== BRIEF ==
Of all the lines in the entries below, give again exactly those starting at the line containing "Si 1.797 -10.882 -0.6" and ending at the line containing "Si 9.298 -8.157 -9.227", both ends included, and no others.

□ □ □ □ □

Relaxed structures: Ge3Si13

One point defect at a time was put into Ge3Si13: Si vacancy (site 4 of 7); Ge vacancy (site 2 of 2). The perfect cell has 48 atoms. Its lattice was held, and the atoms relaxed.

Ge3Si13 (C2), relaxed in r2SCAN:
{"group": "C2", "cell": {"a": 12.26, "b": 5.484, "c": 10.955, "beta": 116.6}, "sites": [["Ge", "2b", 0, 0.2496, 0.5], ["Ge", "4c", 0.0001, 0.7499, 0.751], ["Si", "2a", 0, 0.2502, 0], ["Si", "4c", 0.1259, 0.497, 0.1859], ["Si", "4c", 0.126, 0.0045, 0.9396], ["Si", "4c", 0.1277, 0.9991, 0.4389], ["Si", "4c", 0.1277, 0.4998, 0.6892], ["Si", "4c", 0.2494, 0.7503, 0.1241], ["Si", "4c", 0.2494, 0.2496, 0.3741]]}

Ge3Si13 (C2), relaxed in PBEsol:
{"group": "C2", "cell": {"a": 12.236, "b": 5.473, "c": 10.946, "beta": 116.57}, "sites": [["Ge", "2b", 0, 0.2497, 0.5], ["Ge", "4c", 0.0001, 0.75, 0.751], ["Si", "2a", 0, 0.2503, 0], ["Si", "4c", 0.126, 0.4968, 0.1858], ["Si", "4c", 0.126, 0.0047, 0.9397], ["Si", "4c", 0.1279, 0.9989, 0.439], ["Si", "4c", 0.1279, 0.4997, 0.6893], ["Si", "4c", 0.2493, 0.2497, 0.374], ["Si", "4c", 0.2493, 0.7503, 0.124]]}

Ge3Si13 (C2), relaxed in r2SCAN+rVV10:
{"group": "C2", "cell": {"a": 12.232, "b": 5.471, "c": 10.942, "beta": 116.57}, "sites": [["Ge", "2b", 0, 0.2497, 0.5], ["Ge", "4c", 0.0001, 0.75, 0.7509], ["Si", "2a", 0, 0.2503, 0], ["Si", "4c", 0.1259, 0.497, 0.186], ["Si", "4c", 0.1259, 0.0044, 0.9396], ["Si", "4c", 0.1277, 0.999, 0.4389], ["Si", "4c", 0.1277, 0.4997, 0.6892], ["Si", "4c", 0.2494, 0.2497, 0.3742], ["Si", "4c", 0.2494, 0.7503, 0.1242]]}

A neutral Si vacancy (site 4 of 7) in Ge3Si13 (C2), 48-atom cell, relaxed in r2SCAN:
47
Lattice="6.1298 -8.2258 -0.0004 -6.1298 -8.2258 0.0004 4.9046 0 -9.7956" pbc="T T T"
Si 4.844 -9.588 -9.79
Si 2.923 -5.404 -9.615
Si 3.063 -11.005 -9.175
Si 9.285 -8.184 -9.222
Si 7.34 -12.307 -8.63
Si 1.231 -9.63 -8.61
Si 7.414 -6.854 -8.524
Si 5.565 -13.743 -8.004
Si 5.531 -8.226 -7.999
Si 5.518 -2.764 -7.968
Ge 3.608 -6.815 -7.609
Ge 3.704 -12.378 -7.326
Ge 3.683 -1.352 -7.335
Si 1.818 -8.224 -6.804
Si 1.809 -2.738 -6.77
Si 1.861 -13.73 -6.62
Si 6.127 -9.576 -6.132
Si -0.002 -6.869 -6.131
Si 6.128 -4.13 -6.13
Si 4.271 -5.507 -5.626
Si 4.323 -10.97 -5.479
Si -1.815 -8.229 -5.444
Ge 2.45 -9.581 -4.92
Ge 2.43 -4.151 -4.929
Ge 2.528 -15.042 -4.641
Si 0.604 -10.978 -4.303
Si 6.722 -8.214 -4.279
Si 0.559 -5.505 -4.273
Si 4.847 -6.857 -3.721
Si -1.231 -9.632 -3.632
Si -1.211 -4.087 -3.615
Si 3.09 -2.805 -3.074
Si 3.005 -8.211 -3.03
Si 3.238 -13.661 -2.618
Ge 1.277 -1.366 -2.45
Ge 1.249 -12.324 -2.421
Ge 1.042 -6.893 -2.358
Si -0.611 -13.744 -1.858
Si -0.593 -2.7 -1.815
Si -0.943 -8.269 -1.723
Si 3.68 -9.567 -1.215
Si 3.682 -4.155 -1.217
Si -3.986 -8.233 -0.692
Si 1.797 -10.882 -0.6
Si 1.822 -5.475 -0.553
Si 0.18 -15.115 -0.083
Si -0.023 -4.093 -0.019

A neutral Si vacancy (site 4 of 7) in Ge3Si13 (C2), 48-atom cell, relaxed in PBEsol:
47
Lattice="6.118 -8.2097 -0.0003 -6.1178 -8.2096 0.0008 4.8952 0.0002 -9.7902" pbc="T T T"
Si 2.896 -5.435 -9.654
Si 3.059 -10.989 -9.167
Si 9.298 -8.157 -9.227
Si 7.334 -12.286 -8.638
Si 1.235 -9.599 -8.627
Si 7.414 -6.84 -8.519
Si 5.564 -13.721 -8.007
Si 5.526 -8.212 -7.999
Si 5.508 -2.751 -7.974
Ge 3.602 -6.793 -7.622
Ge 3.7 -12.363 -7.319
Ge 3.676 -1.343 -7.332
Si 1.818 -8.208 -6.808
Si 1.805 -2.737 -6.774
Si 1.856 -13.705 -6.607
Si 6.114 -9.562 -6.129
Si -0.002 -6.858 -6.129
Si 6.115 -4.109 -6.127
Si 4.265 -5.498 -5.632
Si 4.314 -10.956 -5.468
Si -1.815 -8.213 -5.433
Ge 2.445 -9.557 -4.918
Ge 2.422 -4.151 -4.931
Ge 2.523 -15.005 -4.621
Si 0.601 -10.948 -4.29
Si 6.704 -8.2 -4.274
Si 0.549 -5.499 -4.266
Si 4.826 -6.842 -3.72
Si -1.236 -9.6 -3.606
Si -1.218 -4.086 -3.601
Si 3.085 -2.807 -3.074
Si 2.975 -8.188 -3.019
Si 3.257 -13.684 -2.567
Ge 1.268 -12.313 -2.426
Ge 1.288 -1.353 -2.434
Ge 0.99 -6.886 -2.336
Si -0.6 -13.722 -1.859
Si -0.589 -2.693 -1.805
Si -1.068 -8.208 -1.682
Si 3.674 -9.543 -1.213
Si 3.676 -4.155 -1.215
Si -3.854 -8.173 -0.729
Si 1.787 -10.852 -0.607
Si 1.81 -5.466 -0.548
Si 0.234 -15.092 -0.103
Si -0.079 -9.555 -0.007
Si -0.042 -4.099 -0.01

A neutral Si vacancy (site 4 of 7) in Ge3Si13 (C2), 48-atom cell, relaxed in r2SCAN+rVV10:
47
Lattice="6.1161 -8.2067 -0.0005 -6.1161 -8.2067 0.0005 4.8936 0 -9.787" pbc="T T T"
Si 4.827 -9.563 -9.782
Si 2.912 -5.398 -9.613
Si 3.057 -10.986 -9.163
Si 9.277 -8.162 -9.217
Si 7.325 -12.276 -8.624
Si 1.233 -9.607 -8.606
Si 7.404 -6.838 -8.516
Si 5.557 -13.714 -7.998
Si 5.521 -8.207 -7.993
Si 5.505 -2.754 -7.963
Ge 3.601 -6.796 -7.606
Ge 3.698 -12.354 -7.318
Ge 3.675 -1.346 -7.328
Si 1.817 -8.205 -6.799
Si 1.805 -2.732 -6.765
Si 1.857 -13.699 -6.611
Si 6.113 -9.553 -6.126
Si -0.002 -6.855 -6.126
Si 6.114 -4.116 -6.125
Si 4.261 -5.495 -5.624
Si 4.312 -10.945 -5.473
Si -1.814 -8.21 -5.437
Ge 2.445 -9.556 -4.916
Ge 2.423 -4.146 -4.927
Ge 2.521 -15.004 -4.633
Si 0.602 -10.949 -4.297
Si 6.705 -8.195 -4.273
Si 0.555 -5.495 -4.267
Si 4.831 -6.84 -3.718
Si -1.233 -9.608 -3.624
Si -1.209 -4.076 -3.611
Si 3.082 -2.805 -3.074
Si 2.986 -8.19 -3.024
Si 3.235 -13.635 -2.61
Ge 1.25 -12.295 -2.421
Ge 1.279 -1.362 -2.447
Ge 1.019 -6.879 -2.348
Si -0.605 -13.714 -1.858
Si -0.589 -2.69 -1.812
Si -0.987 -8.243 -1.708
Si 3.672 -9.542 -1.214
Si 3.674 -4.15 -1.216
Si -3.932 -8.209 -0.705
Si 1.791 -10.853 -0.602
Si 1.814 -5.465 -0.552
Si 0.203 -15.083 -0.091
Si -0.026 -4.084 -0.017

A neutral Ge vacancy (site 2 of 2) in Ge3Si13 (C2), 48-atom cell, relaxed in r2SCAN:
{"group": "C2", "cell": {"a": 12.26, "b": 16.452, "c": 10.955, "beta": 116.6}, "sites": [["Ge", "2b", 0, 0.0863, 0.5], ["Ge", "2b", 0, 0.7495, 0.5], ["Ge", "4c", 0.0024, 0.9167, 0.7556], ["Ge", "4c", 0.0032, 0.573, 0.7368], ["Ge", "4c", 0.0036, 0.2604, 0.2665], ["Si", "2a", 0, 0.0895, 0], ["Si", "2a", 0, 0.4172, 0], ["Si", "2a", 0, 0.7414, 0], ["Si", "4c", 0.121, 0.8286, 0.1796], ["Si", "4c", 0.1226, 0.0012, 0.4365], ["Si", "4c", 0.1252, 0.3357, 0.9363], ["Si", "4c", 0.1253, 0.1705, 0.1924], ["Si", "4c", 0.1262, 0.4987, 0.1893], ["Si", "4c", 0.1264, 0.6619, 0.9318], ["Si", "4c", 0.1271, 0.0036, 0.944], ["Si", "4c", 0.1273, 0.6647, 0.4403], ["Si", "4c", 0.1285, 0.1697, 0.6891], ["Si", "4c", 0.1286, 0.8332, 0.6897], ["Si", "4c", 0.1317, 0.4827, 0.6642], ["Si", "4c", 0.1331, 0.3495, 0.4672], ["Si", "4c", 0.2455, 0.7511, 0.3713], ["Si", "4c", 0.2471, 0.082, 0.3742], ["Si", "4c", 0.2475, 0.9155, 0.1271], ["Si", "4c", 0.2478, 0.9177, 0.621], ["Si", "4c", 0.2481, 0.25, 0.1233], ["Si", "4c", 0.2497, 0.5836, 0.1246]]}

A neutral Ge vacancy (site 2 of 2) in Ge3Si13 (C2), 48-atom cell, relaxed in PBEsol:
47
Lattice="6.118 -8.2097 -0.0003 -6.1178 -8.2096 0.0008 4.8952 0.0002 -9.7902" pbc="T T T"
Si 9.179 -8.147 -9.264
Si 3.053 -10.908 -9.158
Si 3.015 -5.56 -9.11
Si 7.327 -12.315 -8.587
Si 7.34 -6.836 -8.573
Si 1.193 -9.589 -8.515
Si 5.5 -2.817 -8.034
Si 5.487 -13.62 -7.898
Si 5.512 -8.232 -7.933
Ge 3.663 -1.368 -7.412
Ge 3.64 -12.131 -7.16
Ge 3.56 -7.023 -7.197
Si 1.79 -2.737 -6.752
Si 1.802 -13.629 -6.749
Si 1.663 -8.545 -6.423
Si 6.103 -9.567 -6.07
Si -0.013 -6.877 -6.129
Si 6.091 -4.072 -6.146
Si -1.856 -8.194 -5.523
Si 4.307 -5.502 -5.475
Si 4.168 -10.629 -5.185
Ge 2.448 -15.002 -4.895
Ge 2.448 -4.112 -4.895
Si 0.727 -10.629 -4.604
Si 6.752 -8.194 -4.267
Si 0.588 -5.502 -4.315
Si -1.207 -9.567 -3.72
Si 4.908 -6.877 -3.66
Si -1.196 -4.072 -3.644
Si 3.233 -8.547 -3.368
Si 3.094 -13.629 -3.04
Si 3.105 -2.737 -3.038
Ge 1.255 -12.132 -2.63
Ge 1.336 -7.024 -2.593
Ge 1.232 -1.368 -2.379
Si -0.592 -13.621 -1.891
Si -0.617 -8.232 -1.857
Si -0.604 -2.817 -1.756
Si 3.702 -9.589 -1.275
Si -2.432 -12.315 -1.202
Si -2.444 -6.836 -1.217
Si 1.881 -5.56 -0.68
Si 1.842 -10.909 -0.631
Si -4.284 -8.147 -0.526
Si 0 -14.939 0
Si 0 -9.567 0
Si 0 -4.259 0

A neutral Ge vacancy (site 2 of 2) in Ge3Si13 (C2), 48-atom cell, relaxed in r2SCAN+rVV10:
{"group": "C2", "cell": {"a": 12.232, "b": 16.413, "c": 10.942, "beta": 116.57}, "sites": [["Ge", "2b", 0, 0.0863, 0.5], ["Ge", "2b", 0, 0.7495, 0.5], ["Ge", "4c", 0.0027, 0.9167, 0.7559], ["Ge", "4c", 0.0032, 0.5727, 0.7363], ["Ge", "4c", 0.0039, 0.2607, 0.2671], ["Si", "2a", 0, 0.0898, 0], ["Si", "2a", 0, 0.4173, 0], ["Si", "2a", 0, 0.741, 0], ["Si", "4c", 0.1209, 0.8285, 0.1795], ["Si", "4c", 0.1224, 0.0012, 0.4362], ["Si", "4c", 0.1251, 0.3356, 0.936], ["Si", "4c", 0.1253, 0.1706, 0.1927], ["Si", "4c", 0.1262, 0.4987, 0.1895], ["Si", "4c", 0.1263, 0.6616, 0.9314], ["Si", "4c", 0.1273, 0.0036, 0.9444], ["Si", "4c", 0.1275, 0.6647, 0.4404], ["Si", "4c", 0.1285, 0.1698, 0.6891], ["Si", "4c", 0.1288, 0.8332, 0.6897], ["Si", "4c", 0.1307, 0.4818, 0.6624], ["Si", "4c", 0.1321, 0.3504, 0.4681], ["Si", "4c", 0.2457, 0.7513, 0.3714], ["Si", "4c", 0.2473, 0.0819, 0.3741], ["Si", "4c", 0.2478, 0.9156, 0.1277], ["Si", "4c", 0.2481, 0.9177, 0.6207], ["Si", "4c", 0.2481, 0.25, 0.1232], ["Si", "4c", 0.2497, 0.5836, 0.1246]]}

□ □ □ □ □

== OUTPUT FOR THIS TASK ==
Si 1.797 -10.882 -0.6
Si 1.822 -5.475 -0.553
Si 0.18 -15.115 -0.083
Si -0.023 -4.093 -0.019

A neutral Si vacancy (site 4 of 7) in Ge3Si13 (C2), 48-atom cell, relaxed in PBEsol:
47
Lattice="6.118 -8.2097 -0.0003 -6.1178 -8.2096 0.0008 4.8952 0.0002 -9.7902" pbc="T T T"
Si 2.896 -5.435 -9.654
Si 3.059 -10.989 -9.167
Si 9.298 -8.157 -9.227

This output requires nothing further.